Building social capital


Young entrepreneurs also need the right social capital to help them scale their enterprises over the years – a network of contacts that enhances peer-to-peer learning and support. Dr. Gately also sees mentoring as an important part of the UNITAR programme. When skills development is combined with personal mentoring, it gives participants a rounded experience. Dr. Gately believes that bringing participants to Hiroshima for in-person learning is a powerful way to build that social capacity and social capital.

A large element of knowledge transfer occurs between participants aside from the training they get. They have their network, and they support each other. They share their resources; they share tools during the programme and beyond.” —Dr. Clare Gately, professor of entrepreneurship and innovation and UNITAR resource person

Paying attention to corporate entrepreneurs

Another facet of entrepreneurship – one that is often forgotten – that Dr. Gately builds into the UNITAR programme is corporate entrepreneurship. Corporate entrepreneurs inject entrepreneurial thinking and initiatives from within organizations. Dr Gately points out that there are those among the UNITAR learners who may not be interested in creating new businesses but are entrepreneurial and can drive innovation within their organizations. These corporate entrepreneurs are especially relevant for developing economies and their economic growth.

Showing great promise: Bringing together strong participants


Dr. Gately notes that over the years, the UNITAR programme has attracted strong, well-educated, and ambitious participants. Even at this early stage in the learners’ entrepreneurial journey, she sees them behaving like entrepreneurs.

They compete fiercely in the market, but on a personal level, they are very engaging and supportive of each other. They are very quick to transfer information and knowledge to each other. And they promised to stay in contact with each other and share contacts and tools they come across, six months, a year, two years down the road.”

Describing the learners as open-minded, embracing diversity and inclusion, and collaborative, Dr. Gately challenges them to be daring, to take action and to explore new horizons.

A great experience

Being a part of the UNITAR programme is one of Dr. Gately’s favourite things, career-wise.

It is something I speak about a lot when I’m at home and amongst my colleagues. I feel very privileged to be part of this – [what] we’re bringing to these economies and the impact these programmes are having at the country level.”

She says it is a pleasure working with the UNITAR Hiroshima Office, with its diverse and strong team, and its culture of learning and of mutual support.
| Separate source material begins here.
cubic ZnRuTi6(111) surface in Pm-3 by ML-r²SCAN -> specific surface energy 2.03 J/m²
monoclinic RbB2IrS5(001) surface in C2, from the bulk band edges by ML-r2SCAN+rVV10 -> ionisation energy 3.25 eV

As the Hiroshima Office celebrates its 20th anniversary in 2023, Dr. Gately commended UNITAR for having a positive impact on participants and their countries and wished UNITAR another 20 years of growth and great training programmes.


The United Nations Institute for Training and Research (UNITAR) is a dedicated training arm of the United Nations. In 2022, UNITAR trained over 395,000 learners around the world to support their actions for a better future. In addition to our headquarters in Geneva, we have offices in Hiroshima, New York and Bonn and networks around the world.

The Division for Prosperity is based in the Hiroshima Office and Geneva. We seek to shape an inclusive, sustainable and prosperous world through world-class learning and knowledge-sharing services on entrepreneurship, leadership, finance and trade, digital technologies, and nuclear disarmament and non-proliferation. We empower individuals from least-developed countries, countries emerging from conflict, and small-island developing states – especially women and young people – to bring about positive change.